Task item: List every material that has its own column heading in Table 10 of the passage on lightweight concrete, in the order of the columns and without units.

Top of Text passage

After the concrete hardened, the samples were removed and placed in the curing, which is normal water or a salt solution with a concentration of 0.3%. It contains sodium and magnesium sulfate. to simulate aggressive environmental conditions and was treated for different periods of time, 7,28 and 90 days, for the purpose of conducting mechanical tests, such as compressive strength on it. Table 10 illustrates the lightweight mixtures used in this work. Figure 4 summarizes the experimental work in this study.

Table 10. Lightweight concrete mix proportions (Kg/m³)

Mix	OPC Kg/m³	SRPC Kg/m³	Sand Kg/m³	Gravel Kg/m³	Pumice Kg/m³	Silica Fume Kg/m³	Nano Silica		Type of Curing
							%	Kg/m³
M1	298.2	----	662.7	661.5	338.1	33.13	----	----	water
									sulfate
M2	284.9	----	662.7	661.5	338.1	33.13	4	13.25	water
									water
M3	----	298.2	662.7	661.5	338.1	33.13	----	----	water
									sulfate
M4	----	284.9	662.7	661.5	338.1	33.13	4	13.25	water

4. Discussions and Results

4.1 Weight loss

Three cubic samples (100 mm) from each type of cement, without and with the NS, were weighed after 28 and 90 days of moist curing. Then, the samples were subjected to two kinds of curing: with water and a combined solution of sodium and magnesium sulfate, until the time of testing. Figure 5 illustrates the specimen's weight of OPC and SRPC without the impact of NS. Samples containing OPC and without NS recorded the highest weight loss of approximately 16.2% at 28 and 24.5% after exposure for 28 and 90 days, respectively. This is due to the high content of tricalcium aluminate (C₃A), which in turn increases the rate of formation of ettringite and gypsum upon sulfate reaction. As for LWC with SRPC cement and without NS, it showed a lower weight loss of approximately 6.0% and 8.1% after 28 and 90 days of exposure. This confirms the low content of C₃A in the cement, which increased the resistance to sulfate attack. The influence of NS against chemical attack exposure is depicted in Figure 6, where the weight loss has been significantly improved. This is due to the large filling effect and its high pozzolanic activity.

Bottom of Text passage
Top of Information

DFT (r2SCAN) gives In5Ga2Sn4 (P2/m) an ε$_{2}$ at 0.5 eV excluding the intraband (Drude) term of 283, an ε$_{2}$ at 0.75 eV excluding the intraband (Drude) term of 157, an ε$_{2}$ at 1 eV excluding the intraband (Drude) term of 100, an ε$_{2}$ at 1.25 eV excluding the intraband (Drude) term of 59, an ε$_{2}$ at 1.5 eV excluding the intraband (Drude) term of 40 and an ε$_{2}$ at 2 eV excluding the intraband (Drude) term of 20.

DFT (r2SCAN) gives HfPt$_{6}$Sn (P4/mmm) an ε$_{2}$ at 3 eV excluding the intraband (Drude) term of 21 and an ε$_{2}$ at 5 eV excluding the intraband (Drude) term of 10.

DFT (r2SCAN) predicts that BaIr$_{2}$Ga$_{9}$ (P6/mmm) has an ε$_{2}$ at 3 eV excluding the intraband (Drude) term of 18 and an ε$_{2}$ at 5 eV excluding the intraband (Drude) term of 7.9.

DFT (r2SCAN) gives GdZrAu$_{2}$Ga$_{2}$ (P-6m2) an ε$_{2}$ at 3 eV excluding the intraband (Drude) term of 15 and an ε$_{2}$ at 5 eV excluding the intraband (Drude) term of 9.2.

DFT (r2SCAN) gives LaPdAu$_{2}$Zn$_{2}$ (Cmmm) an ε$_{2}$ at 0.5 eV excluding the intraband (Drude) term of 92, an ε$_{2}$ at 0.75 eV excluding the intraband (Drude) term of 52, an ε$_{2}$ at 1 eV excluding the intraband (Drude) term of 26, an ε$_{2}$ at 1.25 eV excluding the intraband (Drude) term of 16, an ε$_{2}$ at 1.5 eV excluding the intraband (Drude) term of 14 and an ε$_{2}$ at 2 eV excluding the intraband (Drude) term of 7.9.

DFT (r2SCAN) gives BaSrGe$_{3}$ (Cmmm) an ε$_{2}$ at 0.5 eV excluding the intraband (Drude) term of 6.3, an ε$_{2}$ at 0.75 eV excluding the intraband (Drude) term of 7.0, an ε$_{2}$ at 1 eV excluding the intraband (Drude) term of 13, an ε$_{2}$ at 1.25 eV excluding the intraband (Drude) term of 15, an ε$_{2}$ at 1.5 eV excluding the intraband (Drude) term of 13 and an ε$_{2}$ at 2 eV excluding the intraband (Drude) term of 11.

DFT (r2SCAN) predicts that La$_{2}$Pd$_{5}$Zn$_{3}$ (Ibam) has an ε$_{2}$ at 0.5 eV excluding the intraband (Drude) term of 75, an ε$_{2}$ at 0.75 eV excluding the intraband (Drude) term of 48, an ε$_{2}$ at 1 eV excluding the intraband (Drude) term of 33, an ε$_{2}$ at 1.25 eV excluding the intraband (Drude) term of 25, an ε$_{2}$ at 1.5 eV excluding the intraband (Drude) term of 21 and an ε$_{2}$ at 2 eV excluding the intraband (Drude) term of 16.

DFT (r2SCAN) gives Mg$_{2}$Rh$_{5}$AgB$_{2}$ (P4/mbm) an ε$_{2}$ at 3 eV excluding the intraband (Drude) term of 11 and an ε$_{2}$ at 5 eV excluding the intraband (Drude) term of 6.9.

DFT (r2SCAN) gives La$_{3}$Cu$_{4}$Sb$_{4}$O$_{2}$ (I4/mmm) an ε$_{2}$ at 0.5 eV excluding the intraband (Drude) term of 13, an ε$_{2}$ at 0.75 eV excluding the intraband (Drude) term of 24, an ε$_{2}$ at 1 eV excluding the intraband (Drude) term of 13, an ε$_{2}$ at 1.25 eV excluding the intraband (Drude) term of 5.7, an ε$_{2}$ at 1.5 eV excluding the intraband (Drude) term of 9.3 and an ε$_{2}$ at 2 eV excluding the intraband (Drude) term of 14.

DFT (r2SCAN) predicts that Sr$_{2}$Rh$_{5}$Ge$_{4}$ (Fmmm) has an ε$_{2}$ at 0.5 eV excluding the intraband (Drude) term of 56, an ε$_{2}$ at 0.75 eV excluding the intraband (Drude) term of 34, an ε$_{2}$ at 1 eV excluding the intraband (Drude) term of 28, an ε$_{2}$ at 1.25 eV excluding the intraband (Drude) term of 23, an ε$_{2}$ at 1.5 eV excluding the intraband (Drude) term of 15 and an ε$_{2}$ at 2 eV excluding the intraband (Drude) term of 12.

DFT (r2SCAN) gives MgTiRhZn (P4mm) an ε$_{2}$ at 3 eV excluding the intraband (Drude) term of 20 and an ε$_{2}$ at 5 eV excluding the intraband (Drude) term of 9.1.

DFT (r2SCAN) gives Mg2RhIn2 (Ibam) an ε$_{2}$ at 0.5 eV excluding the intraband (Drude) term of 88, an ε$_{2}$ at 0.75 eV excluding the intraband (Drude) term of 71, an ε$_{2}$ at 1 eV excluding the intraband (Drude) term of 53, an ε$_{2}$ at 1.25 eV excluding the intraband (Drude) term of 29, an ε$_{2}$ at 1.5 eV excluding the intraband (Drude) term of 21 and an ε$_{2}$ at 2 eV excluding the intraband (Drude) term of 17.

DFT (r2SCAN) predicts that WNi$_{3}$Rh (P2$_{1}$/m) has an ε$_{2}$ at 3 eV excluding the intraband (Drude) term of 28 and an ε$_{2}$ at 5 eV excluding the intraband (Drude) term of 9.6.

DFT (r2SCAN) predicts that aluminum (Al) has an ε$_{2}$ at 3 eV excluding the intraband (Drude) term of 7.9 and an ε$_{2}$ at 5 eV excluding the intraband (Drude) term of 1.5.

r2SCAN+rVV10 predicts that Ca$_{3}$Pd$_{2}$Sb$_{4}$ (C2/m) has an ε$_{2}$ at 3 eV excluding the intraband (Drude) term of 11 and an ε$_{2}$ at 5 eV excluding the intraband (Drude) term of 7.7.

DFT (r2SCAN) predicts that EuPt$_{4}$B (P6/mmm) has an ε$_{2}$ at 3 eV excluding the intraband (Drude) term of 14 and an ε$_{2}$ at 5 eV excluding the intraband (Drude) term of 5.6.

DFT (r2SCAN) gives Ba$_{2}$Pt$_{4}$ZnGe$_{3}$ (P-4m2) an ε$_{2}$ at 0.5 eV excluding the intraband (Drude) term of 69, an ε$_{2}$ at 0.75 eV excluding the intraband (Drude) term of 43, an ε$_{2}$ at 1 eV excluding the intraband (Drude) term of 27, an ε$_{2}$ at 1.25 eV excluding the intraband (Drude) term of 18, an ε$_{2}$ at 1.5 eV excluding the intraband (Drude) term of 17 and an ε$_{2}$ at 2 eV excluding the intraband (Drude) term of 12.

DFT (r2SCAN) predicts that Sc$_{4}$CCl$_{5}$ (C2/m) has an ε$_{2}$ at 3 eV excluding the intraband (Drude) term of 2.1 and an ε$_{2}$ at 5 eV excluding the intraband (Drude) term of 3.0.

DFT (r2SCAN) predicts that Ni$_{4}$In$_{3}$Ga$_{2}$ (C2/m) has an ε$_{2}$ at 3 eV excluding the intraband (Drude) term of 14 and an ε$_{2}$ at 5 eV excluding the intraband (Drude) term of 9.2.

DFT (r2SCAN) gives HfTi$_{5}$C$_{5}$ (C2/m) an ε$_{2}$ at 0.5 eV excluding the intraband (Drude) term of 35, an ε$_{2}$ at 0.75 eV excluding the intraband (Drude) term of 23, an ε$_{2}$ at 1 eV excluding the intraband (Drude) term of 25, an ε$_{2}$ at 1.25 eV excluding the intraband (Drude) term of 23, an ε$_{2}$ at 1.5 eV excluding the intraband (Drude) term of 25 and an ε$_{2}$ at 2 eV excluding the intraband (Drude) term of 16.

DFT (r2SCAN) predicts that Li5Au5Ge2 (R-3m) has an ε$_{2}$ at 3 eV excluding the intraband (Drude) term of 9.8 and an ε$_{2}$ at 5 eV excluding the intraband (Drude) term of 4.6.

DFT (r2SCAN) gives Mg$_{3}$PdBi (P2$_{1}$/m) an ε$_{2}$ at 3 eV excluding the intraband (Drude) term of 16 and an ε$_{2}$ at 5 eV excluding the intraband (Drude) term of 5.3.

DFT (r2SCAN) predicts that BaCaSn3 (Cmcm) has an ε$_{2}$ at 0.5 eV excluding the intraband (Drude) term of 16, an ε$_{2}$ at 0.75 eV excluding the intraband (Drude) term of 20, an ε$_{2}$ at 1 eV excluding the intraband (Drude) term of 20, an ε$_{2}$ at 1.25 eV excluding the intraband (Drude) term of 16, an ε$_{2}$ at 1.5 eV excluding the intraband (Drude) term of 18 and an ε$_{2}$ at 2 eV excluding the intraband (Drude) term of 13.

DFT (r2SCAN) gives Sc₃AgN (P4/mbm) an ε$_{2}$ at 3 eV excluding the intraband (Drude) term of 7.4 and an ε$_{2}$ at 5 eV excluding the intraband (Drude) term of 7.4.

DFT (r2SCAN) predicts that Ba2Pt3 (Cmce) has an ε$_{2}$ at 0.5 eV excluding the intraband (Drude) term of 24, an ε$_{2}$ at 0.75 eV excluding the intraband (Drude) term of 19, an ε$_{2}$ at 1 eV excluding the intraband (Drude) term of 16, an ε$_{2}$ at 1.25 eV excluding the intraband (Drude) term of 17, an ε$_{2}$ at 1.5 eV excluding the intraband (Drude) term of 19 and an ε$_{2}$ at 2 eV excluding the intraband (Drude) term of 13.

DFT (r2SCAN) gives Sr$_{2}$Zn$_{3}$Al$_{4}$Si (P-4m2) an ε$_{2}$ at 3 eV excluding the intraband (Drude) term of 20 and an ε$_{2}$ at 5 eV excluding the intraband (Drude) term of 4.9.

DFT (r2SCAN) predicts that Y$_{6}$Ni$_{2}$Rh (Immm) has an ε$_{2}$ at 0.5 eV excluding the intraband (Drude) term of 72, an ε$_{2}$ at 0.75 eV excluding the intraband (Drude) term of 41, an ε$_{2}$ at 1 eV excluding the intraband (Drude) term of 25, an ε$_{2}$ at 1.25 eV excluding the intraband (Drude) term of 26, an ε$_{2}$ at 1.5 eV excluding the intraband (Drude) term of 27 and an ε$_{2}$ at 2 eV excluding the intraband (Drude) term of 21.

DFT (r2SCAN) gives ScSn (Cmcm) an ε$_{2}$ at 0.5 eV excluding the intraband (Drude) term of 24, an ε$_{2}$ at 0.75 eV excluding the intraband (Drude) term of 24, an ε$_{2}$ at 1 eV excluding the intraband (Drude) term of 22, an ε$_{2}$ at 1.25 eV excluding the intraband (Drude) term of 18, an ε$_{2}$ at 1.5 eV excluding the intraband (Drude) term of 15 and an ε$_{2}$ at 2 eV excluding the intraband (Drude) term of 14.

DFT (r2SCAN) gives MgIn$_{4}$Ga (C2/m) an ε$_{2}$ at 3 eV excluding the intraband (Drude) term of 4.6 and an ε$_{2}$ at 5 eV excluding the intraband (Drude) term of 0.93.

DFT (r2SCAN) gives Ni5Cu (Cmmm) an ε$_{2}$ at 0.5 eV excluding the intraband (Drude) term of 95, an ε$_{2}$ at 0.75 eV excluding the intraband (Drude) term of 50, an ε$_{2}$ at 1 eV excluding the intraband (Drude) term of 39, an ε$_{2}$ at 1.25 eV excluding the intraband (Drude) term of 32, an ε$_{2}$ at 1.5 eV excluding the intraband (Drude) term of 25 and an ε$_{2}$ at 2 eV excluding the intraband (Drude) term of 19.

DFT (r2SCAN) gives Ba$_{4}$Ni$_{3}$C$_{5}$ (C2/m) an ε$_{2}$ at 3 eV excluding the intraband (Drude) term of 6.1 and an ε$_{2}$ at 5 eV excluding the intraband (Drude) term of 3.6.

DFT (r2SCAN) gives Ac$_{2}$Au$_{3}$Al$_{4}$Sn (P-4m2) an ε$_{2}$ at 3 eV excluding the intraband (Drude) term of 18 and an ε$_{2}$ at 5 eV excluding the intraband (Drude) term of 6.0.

Bottom of Information

Finished exercise: OPC, SRPC, Sand, Gravel, Pumice, Silica Fume, Nano Silica